# GIVEN PASSAGE:
Coda File System

Re: replicated servers freezing under load

From: Jan Harkes <jaharkes_at_cs.cmu.edu>
Date: Wed, 2 Jun 2004 15:34:09 -0400
On Wed, Jun 02, 2004 at 06:43:42PM +0200, Jim Page - emailsystems.com wrote:
> > But I would be interested in your current log, and if it is reproducable
> > a log at level 10 (volutil setdebug 10), and level 30. Just bump that
> > loglevel somewhere after the onslaught has started and hopefully before
> > the lockup.
> 
> Unfortunately loglevel 10 changes the dynamics and the error doesn't happen,
> as you thought. I have attached some sample SrvLogs anyway.
> 
> I will send more stuff when I can generate something useful - I'm under a
> bit of pressure at the mo but I'll get to it.

I noticed a couple of things. First of all, all accesses seem to only go
to the root volume (coda.root), there are never any files on the
mta.pending volume. Are you sure it's mounted in the right place?
(not that it should have an effect on this bad behaviour)

Second, since your application is unlikely to benefit from lookaside, it
isn't necessary to do the SHA checksum calculations. Disabling that
should speed up your servers a lot. In the file /etc/coda/server.conf
set the option allow_sha=0.

For the rest, there are a couple of places where it dumps an error
because the volume is already locked, but none of those seem to be
fatal. There must be some operation that tries to lock objects in the
wrong order which triggers a deadlock.

# HOW TO COMPLETE THIS TASK:
List every distinct word in the Coda mailing list message that contains the letters "lock", in order of first appearance.

# EXTRACTED DATA:
formula  space group  case  method  remark  work function φ [eV]
Pd$_7$ZrAs$_2$ (100)  No. 139  6.1 Å thin film  HSE06  -  4.36
Ag$_8$Au  -  (110)-cut slab, t$_{film}$ ≈ 12 Å, surface ∥ parent {100}_cubic, outermost Ag → In  PBEsol  -  3.93
Au$_2$RhNb$_2$ (001)  No. 71  14.3 Å thin film  HSE06  -  4.91
Ag$_4$AuPd (010)  No. 12  6.1 Å thin film  HSE06  doubtful  4.31
YZr4Ru5  P4/mmm  (110) surface, 9.2 Å film  BEEF-vdW  -  4.23
Mo$_6$W$_3$Nb$_2$ (100)  No. 12  14.2 Å thin film  PBEsol  -  4.05
WCr  Imma  (001) surface, 4.3 Å film  HSE06  -  4.74
Al$_2$Pd$_8$Hf (010)  No. 71  10.3 Å thin film  r²SCAN+SOC  -  4.53
AlAg (100)  No. 129  8.6 Å thin film  r²SCAN+D3(BJ)+SOC  -  4.08
Al$_2$CoMn$_2$B$_2$ (100)  No. 65  7.1 Å thin film  r²SCAN  -  4.37
Mn2Ga2Sn  -  (0001) film, about 15 Å thick (on the ordered crystal's own axes), with Pb for the outermost Ga  vdW-DF2  -  4.42
MoWGe$_4$  -  (110)-cut slab, about 9 Å thick, with titanium in place of the outermost molybdenum  HSE12  -  3.96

With r2SCAN+rVV10, we obtain for PbTiO4 (I41md) a modulus of rigidity (G) of 62 GPa and a Young's modulus E of 169 GPa.

Calculations on HfPt5Si (hafnium platinum silicide) (P4/mmm) with r²SCAN yield an elongation of the equilibrium morphology of 1, an equilibrium crystal shape (ECS) flatness of 1.17, a mean surface energy of the equilibrium morphology of 1.95 J/m^2, a formation energy of a 5 nm nanoparticle of -0.788 eV atom⁻¹ and an ECS sphericity of 0.93.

DFT results

Within DFT (PBEsol), AlCu (No. 123) (remark: doubtful) is found to have a mean Fermi velocity of 8.609 10⁵ m/s. Within PW91, CoPdO2 delafossite (uniaxially strained by -1.5% along [11-20], zero transverse strain) is found to have a mean Fermi velocity of 4.756 10⁵ m/s. Ga3Te (No. 225) was studied in DFT (PBEsol) (remark: doubtful), where its mean Fermi velocity equals 8.906 10⁵ m/s. Within DFT (PBEsol), RuCrN2 (P3m1) (remark: doubtful) is found to have a mean Fermi velocity of 2.499 10⁵ m/s. NiAs-type CrSb (under 10 GPa) was studied in r2SCAN+rVV10 (remark: doubtful), where its mean Fermi velocity equals 5.780 10⁵ m/s. CaSn (Cmcm) was studied in DFT (r2SCAN) (remark: doubtful), where its mean Fermi velocity equals 4.080 10⁵ m/s. ZrN (No. 194) was studied in RPBE (remark: doubtful), where its mean Fermi velocity equals 4.507 10⁵ m/s. Si (P63/mmc) was studied in DFT (LDA) (remark: doubtful), where its mean Fermi velocity equals 14.58 10⁵ m/s. AlCoAg2 (No. 123) was studied in WC, where its mean Fermi velocity equals 3.134 10⁵ m/s. GePb3 (P-4m2) (at 2 GPa) was studied in SCAN (remark: doubtful), where its mean Fermi velocity equals 6.247 10⁵ m/s. Within DFT (PBE), TaNbAsP (Imm2) (+2% uniaxial strain along [100], other dimensions held) is found to have a mean Fermi velocity of 3.140 10⁵ m/s, an energy relative to the unstrained cell of 5.991 meV/atom and a uniaxial stress, positive in tension of 5.909 GPa. Within DFT (LDA), Ga2PtMn (No. 225) (fixed MnCoGa2 cell) is found to have a mean Fermi velocity of 5.212 10⁵ m/s and a largest spin moment on one atom of 0.000 μB.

DFT results

## BaSrCdMoO6 (F-43m)
r²SCAN results
lowest optical phonon at the zone centre (negative if imaginary): -154.7 cm⁻¹
mean electronic relative permittivity: 4.665
long-wavelength refractive index (mean over directions): 2.160
birefringence (extraordinary less ordinary index): 0.000

## orthorhombic germanium (Cmcm)
Tersoff (force field) results
volume: 23 Å³/atom
measured: Ge (Fd-3m): volume = 22.64 Å³/atom (298 K, diffraction)

## Rb2ZrClI3Br2 (Cm), +2% uniaxial strain along [001]
PBEsol results
lowest optical phonon at the zone centre (negative if imaginary): 17.99 cm⁻¹
mean electronic relative permittivity: 3.922
long-wavelength refractive index (mean over directions): 1.980

## monoclinic BaHfO$_{8}$P$_{2}$ (C2/m), +1.5% uniaxial strain parallel to [001]
GAM results
mean electronic relative permittivity: 2.928
long-wavelength refractive index (mean over directions): 1.711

DFT results

- GaYO3 [P63/mmc]: SevenNet-l3i5 (machine-learned potential) C44 99.76 GPa, ν_H 0.321, v_L (polycrystal) 6.841 km s⁻¹, transverse acoustic velocity v_T in polycrystalline form 3.512 km s⁻¹, Debye temperature (elastic) 500.6 K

- sigma-5 (210)[001] symmetric tilt grain boundary in fcc Al with Cd impurity, solute coverage of one atom per 0.89 nm²: r2SCAN (remark: this method missed its lab check) segregation energy from a substitutional site in bulk Al (negative if bound) (most stable site) -0.54 eV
Calculated properties

At the PBEsol level, the Mg_Ga defect (next to 3 As and 1 Sb) in trigonal Ga3AsSb2 [P3m1] (substitution level 1/12) shows a substitution energy of -0.15 eV.
At the PBE level, hexagonal ordered W0.5Mo0.5Si [P-6m2] shows a lattice constant a of 3.137 Å and a lattice parameter c of 7.034 Å.
According to r2SCAN, the Cl_O defect (site 3 of 3) in orthorhombic chromium(VI) oxide (CrO3) [Ama2] (substitution level 1/24) has a net magnetic moment of the simulation cell (spin only) of 1 Bohr magnetons and a largest local magnetic moment (spin contribution) of 0.468 Bohr magnetons.
According to revPBE+D3(BJ), the (110) cubic lanthanum dihydride surface (film thickness 7.9 Å) has a near-Fermi-level density of states (DOS, window half-width ≈ 0.2 eV) of 0.302 states/eV per atom.
According to PBEsol, the Ag_Pd defect in cubic HfPdAl [F-43m] (with 25% silver) (remark: doubtful) has a near-Fermi-level density of states (DOS, window half-width ≈ 0.4 eV) of 0.944 states/eV per atom.
According to r2SCAN+rVV10, Ta5As4 [I4/m] has a near-Fermi-level density of states (DOS, window half-width ≈ 0.4 eV) of 0.334 states/eV per atom.
According to PBE+D4, the (010) monoclinic CdHg2ZnS4 surface [Cm] (film thickness 10.3 Å) has an electron affinity χ of 4.71 eV.
At the PBEsol+D3(BJ) level, the (110) surface of metacinnabar (mercuric sulfide) (film thickness 10.4 Å) shows an electron affinity χ of 5.04 eV.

{"compound": "regular carbon-carbon bond close to the polar-face 4H-SiC/SiO₂ interface in model 4", "system": "in the 4H-SiC, 1.1 Å away from interface 1 with SiO₂, Si face (0001)", "method": "HISS", "remark": "one site in one model; one charge is only metastable; the same calculation in HSE06 missed its lab check", "defect level (0/-1) above EV of 4H-SiC [eV]": 4.68, "defect level (0/-2) above EV of 4H-SiC [eV]": 4.43, "defect level (-1/-2) above EV of 4H-SiC [eV]": 4.19}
DFT results

TmPtAl(100) slab (#62), Tm termination above Al by r²SCAN -> E_surf 1.55 J m⁻²
RhSi (Pnma), (001) surface, ending in Si over Rh by r²SCAN -> E_surf 2.26 J m⁻²
Pr3NS3(001) slab (#62), S termination above S, Pr, Pr, Pr, NS, NS, Pr, Pr, Pr, S, S, S, S and 2 Pr by r²SCAN -> E_surf 0.51 J m⁻²
InCr2Se4(111) slab (#227), a half-occupied layer of Cr termination above In by r²SCAN -> E_surf 0.53 J m⁻²
Ba5Mo2O10(010) slab (#9), a half-occupied layer of Ba4O2 termination above O by r²SCAN+U -> E_surf 0.67 J m⁻²
Ba2Ir3O9(100) slab (#197), a half-occupied layer of Ba termination above a half-occupied layer of O, a half-occupied layer of O, a half-occupied layer of Ba and IrO2 by r²SCAN -> E_surf 1.04 J m⁻²
FeVO4·H2O(1-10) slab (#2), H (out of H2O) termination above OH (out of H2O) and O by r²SCAN+U -> E_surf 0.42 J m⁻²
LaAg2F6(001) slab (#12), Ag termination above F by r²SCAN -> E_surf 0.33 J m⁻²
Bi3GaS6 (Cmc21), (110) surface, ending in S over Bi by r²SCAN+rVV10 -> E_surf 0.41 J m⁻²
Np(P2S6)2(100) slab (#88), PS termination above S by r²SCAN -> E_surf 0.13 J m⁻²
ReAl12(110) slab (#204), a half-occupied layer of Al termination above 2 Al and 2 Al by r²SCAN -> E_surf 1.17 J m⁻²
BaPb(010) slab (#63), Ba termination above Pb by r²SCAN -> E_surf 0.28 J m⁻²
Ho2CoIn8(101) slab (#123), a half-occupied layer of In termination above In and Ho by r²SCAN -> E_surf 0.95 J m⁻²
TeO2 (Pmc21), (110) surface, ending in O over TeO by r²SCAN+rVV10 -> E_surf 0.52 J m⁻²
RbBiSiS4(001) slab (#14), Rb termination above S by r²SCAN+rVV10 -> E_surf 0.26 J m⁻²
C16H20CoN14S2(111) slab (#2), S (out of HNS) termination above CH, HN (out of HNS) and CH2 by r²SCAN+rVV10 -> E_surf 0.16 J m⁻²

Simulation summary

r²SCAN run on monoclinic Ba3 H1 N2 O2 P1 (space group C2/c) finished: computed band gap = 2.96 eV
HSE run on cubic Al8 Ca1 Cu6 O24 Pb1 (space group Pm-3) finished: computed band gap = 1.72 eV
HSE run on orthorhombic O4 Tl2 W1 (space group C222₁) finished: computed band gap = 4.05 eV
HSE run on Dy2CF2 (space group P-3m1) (remark: 4f levels left out) finished: computed band gap = 1.87 eV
Calculated properties

- gas-phase ion-pair formation e⁻ + WO(NMe2) → WO⁺ + NMe2⁻ + e⁻: B2GP-PLYP-D3(BJ)//ωB97X-D3(BJ) (remark: not checked against measurements) thermochemical threshold E_th(0 K) 11.01 eV
- the gas-phase dissociative electron attachment e⁻ + Al(dmae) → Al⁻ + dmae, dmae: 2-dimethylaminoethoxo: ωB97M-V//ωB97X-D3(BJ) (remark: not checked against measurements) thermochemical threshold E_th(0 K) 5.00 eV
- the gas-phase dissociative ionization e⁻ + HOI → OH + I⁺ + 2 e⁻: CCSD(T)//ωB97X-D3(BJ) (remark: not checked against measurements) thermochemical threshold E_th(0 K) 12.27 eV
- gas-phase dissociative electron attachment e⁻ + HfCp → Hf + Cp⁻: B2GP-PLYP-D3(BJ)//ωB97X-D3(BJ) (remark: not checked against measurements; spin-contaminated; an atom's spin-orbit lowering may be too small) thermochemical threshold E_th(0 K) 2.48 eV
- the gas-phase dissociative electron attachment e⁻ + Te(SiH3)Cl → Te(SiH3)⁻ + Cl: PBE0-D3(BJ)//ωB97X-D3(BJ) (remark: not checked against measurements) thermochemical threshold E_th(0 K) 0.19 eV
- gas-phase dissociative ionization e⁻ + Ga(MeCp)Me2 → Ga(MeCp)Me + CH3⁺ + 2 e⁻: r²SCAN-D4//ωB97X-D3(BJ) (remark: not checked against measurements) thermochemical threshold E_th(0 K) 13.06 eV
- gas-phase dissociative ionization e⁻ + SiHEt2 → SiHEt + C2H5⁺ + 2 e⁻: r²SCAN-D4//ωB97X-D3(BJ) (remark: not checked against measurements) thermochemical threshold E_th(0 K) 10.90 eV
- SiHBrI + I⁻ channel of DEA to gaseous SiHBrI₂: CCSD(T)//ωB97X-D3(BJ) (remark: not checked against measurements) thermochemical threshold E_th(0 K) 0.02 eV
- non-resonant production of the fragment ion pair As⁺ + CF₃⁻ by electron impact on gaseous As(CF₃): B2GP-PLYP-D3(BJ)//ωB97X-D3(BJ) (remark: not checked against measurements; an atom's spin-orbit lowering may be too small) thermochemical threshold E_th(0 K) 10.28 eV
- gas-phase dissociative electron attachment e⁻ + Nb(NtBu)Br → Nb(NtBu) + Br⁻: PBE0-D3(BJ)//ωB97X-D3(BJ) (remark: not checked against measurements) thermochemical threshold E_th(0 K) 0.77 eV
- the gas-phase ion-pair formation e⁻ + CoBr(CO) → Co(CO)⁺ + Br⁻ + e⁻: r²SCAN-D4//ωB97X-D3(BJ) (remark: not checked against measurements) thermochemical threshold E_th(0 K) 8.08 eV
- AlCl(OH₂)⁺ formation from gas-phase AlCl₂(OH₂) (e⁻ + AlCl₂(OH₂) → AlCl(OH₂)⁺ + Cl + 2e⁻): B2GP-PLYP-D3(BJ)//ωB97X-D3(BJ) (remark: not checked against measurements) thermochemical threshold E_th(0 K) 10.98 eV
Sc5Hf3As8 (R-3m, #166) by SevenNet-l3i5 (machine-learned potential) => bulk modulus 92 GPa
HfZrIr2Co2Cd2 (P-4m2, #115), on the lattice of HfZrIr2Co2In2 by MACE-MPA-0 (machine-learned potential) => bulk modulus 157 GPa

First-principles data

baddeleyite-type hafnium dioxide, carbon interstitial, charge +1, spin 1/2, about C1 symmetry, nucleus: Hf with 7 O at 2.04 to 2.32 Å, 3.35 Å from the atom with the most spin by hybrid DFT (HSE06) (remark: the isotropic part lacks core polarization) -> ¹⁷⁷Hf A-tensor eigenvalue of smallest magnitude 13.9 MHz, ¹⁷⁷Hf principal hyperfine coupling constant (middle by magnitude) 14.0 MHz, hafnium-177 hyperfine interaction tensor eigenvalue farthest from zero 17.5 MHz
an isolated pair of neutral Cu and Kr atoms, lowest electronic state found, head-on collision, by centre-of-mass energy by scalar-relativistic r2SCAN (remark: not checked against measurements) -> distance of closest approach r0 at E = 1000 eV 0.588 angstrom, distance of closest approach r0 at E = 3000 eV 0.4088 angstrom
First-principles data

With DFT-HSE06, we obtain for a C vacancy near the interface of SiO2 on 4H-SiC(11-20) (0.8 Å into the 4H-SiC from interface 2, at a site bonded to 1 O + 3 Si) (remark: one site in one model; a metastable level; the defect moves or rebonds away from this site; this method missed its lab check; includes rebonding) an optical charge-transition level from charge +1 to +2, relative to the 4H-SiC VBM of 0.23 eV, an energy gained by relaxing the defect in charge state +2 from the geometry of charge state +1 of 2.15 eV and a 1D configuration coordinate offset ΔQ, charge states +2/+1 of 5.8 amu^½ Å.

With DFT-HSE06, we obtain for an O vacancy near the (0001)-oriented 4H-SiC/Al2O3 interface (2.2 Å deep in a-Al2O3 on C-face 4H-SiC (000-1), interface 2, 3 Al neighbours) (remark: one site in one model; a metastable level; includes a wider rearrangement of the stack; this method missed its lab check; includes rebonding) an optical charge-transition level from charge +1 to 0, relative to the 4H-SiC VBM of 3.08 eV, an energy gained by relaxing the defect in charge state 0 from the geometry of charge state +1 of 1.35 eV, an optical charge-transition level from charge 0 to +1, relative to the 4H-SiC VBM of 0.56 eV, an energy gained by relaxing the defect in charge state +1 from the geometry of charge state 0 of 1.17 eV and a 1D configuration coordinate offset ΔQ, charge states +1/0 of 9.5 amu^½ Å.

Simulation summary

formula, symmetry, case, functional, result
BaLa2Zn2, Cmmm, on the lattice of BaCa2Zn2, HSE12s, lowest optical phonon frequency at Γ (imaginary shown as negative) 32.54 cm⁻¹
As1 Be1 Ge1 P1, I2_12_12_1, -, DFT-r2SCAN, lowest optical phonon frequency at Γ (imaginary shown as negative) 123.7 cm⁻¹; average κL at 300 K 45.87 W m⁻¹ K⁻¹; directionally averaged lattice thermal conductivity at 300 K without isotope scattering 51.10 W m⁻¹ K⁻¹
γ′-Pt3Al, -, "+1.6% biaxial strain in the (110) plane, other dimensions held", CHGNet 0.3.0 (machine-learned potential), lowest optical phonon frequency at Γ (imaginary shown as negative) 48.37 cm⁻¹
As1 Ge3 Nb1 Ta1, Cm, -, DFT-r2SCAN, lowest optical phonon frequency at Γ (imaginary shown as negative) 85.58 cm⁻¹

HSE06 gives interstitial Ta in diamond cubic Si [Fd-3m] (charge +2, spin 3/2, about Td symmetry, nucleus: Si with 4 Si at 2.35 to 2.36 Å, 6.1 Å from the atom with the most spin, mean of 24 alike) (remark: sensitive to the k-mesh; the isotropic part lacks core polarization) a principal ²⁹Si hyperfine value (smallest in size) of -1.39 MHz, a principal ²⁹Si hyperfine value (middle in size) of -1.49 MHz and a principal ²⁹Si hyperfine value (largest in size) of -2.30 MHz.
formula	symmetry	case	theory	remark	result
Ru2SrGeP	#107	-	HISS+SOC	-	calculated band gap 0.00 eV
Au2ScYO6	#10	-	rMS-RPBEl	-	calculated band gap 0.47 eV
RhRuMo3Nb3	#25	-	HSEsol	-	volume 15.5 Å³/atom
AuY2LiO2Te2	#115	+0.8% uniaxial strain parallel to [100]	HSE	-	volume 19.8 Å³/atom
Sc2NbSiO7	Cm	-	TPSS	doubtful: it includes the strain energy of another functional's geometry	energy of formation -2.97 eV/atom
Y2NiAuC	P4/mmm	-	r²SCAN+rVV10	-	density of states within about 0.2 eV of the Fermi level 0.606 states/eV per atom
La2PtS	R-3m	on the lattice of La2PtSe	HSE	-	density of states within about 0.2 eV of the Fermi level 0.525 states/eV per atom; mean Fermi velocity 2.625 10⁵ m/s
B2CSe	#122	-	PET-OMat-S (machine-learned potential)	-	lowest optical phonon at the zone centre (negative if imaginary) 240.5 cm⁻¹; mean lattice thermal conductivity at 300 K 61.57 W/(m K); lattice thermal conductivity across the c axis at 300 K 59.13 W/(m K); lattice thermal conductivity along the c axis at 300 K 66.44 W/(m K); mean lattice thermal conductivity at 300 K with a single isotope of each element 70.31 W/(m K)
Sn2LaKO6	#44	-	MACE-MPA-0+D3(BJ) (machine-learned potential)	-	energy of formation -2.37 eV/atom
Sc3In2N5	#160	-	MACE-MPA-0 (machine-learned potential)	-	shear modulus (Hill average) 41.79 GPa; Young's modulus (Hill average) 112.6 GPa; elastic constant C11 200.6 GPa; elastic constant C12 100.5 GPa; elastic constant C13 81.88 GPa; elastic constant C33 179.7 GPa
NiTa2	#129	-	r²SCAN	-	density 15.01 g/cm³; mean distance to the nearest neighbour 2.671 Å; lattice constant a 3.202 Å; lattice constant c 9.073 Å; mean distance from the Ni site to its 14 nearest neighbours 2.814 Å
Sr4S3O	C2/m	-	DD-PBE0	-	calculated smallest direct gap 3.998 eV
BiInO3	Pna21	+1.5% biaxial strain in the (010) plane	DFT-LDA	-	calculated smallest direct gap 2.954 eV
Sc2Ni5RhB4	Cmmm	-	r²SCAN	-	energy of formation -0.55 eV/atom
AgLi4Cl5	#160	-2% uniaxial strain parallel to [1-100]	r²SCAN	-	energy relative to the unstrained cell 0.524 meV/atom; uniaxial stress, positive in tension -0.372 GPa
HfGe3Si2N8	#160	-	PET-OMat-S (machine-learned potential)	-	energy of formation -0.44 eV/atom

DFT results

crystal  symmetry  system  functional  remark  result
rhombohedral C5 N4  R3c, rhombohedral  -  r2SCAN+D3(BJ)  doubtful  electron effective mass m* 2.24 m_e
monoclinic ordered ZnS$_{0.5}$Se$_{0.25}$Te$_{0.25}$  Pm, monoclinic  -  HSE06  -  atomic volume 22.9 A^3/atom
trigonal ordered Zr$_{0.5}$Ti$_{0.5}$SeTe  P3m1, trigonal  under 3 GPa pressure  r2SCAN+rVV10  -  density of states N(E) averaged over approximately E$_{F}$ ± 0.2 eV 0.297 states/eV per atom
Mg4LaAl3  P4/mmm  -  HSE06  without LO-TO splitting  highest Γ-point phonon frequency 401 cm⁻¹
KBi2NbSe6  C2/m  -  HSE06  -  computed direct band gap 0.647 eV
Ta2Nb5  I4/mmm  +1% biaxial strain in the (001) plane  r2SCAN  -  atomic volume 18.2 A^3/atom
orthorhombic ordered ScNi$_{2}$Si$_{0.5}$Ge$_{0.5}$C  Amm2, orthorhombic  -  PBEsol  doubtful: the average over energy may be far from the value at the Fermi level itself, and can even change the other way  density of states N(E) averaged over approximately E$_{F}$ ± 0.2 eV 0.727 states/eV per atom
triclinic C$_{14}$H$_{14}$I$_{2}$N$_{2}$OZn  P$\bar{1}$, triclinic  -  GW (G₀W₀@PBEsol)  -  computed band-gap energy 3.87 eV
orthorhombic Mo4 Ni1 Pt2 Rh1  Amm2, orthorhombic  -  TPSS  -  density of states N(E) averaged over approximately E$_{F}$ ± 0.2 eV 1.014 states/eV per atom
tetragonal As1 Mn1 O1 Zn1  P4/nmm, tetragonal  udud magnetic order  SOGGA  -  net magnetization 0.00 Bohr magnetons per atom
monoclinic Ag2 Au6 Mn1  C2/m, monoclinic  under biaxial strain of -2.4% in the (100) plane  MGGAC  doubtful  spin polarisation near the Fermi level 2.15 %
monoclinic Cd3 Se2 Sn2 Te3  C2/m, monoclinic  in the Pb$_{3}$Sn$_{2}$Se$_{2}$Te$_{3}$ lattice  HSE06  doubtful  computed direct band gap 0.952 eV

Calculated properties

Crystal & Space group & System & Functional & Result \\
\hline
W4Nb & R-3m, rhombohedral & - & PET-OMAD-S (machine-learned potential) & Voigt–Reuss–Hill shear modulus 103.3 GPa; Hill-averaged Young's modulus 274.2 GPa; stiffness matrix element C11 402.5 GPa; stiffness matrix element C12 195.6 GPa; stiffness matrix element C13 197.1 GPa; stiffness matrix element C33 400.2 GPa \\
CaSrZr2O6 & P4/mmm & - & PBEsol & mean atomic volume 14.0 Å³/atom \\
SrCuZnGe2 & I-4m2, tetragonal & +1.5% (001) biaxial strain & PBE & mean atomic volume 20.2 Å³/atom \\
MgPbBi2 & P4/mmm, tetragonal & +2.4% (001) biaxial strain & r2SCAN & electronic density of states near the Fermi level (within about 0.2 eV) 0.443 states/eV per atom \\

# RESPONSE TO THIS EXERCISE:
- lockup
- locked
- lock
- deadlock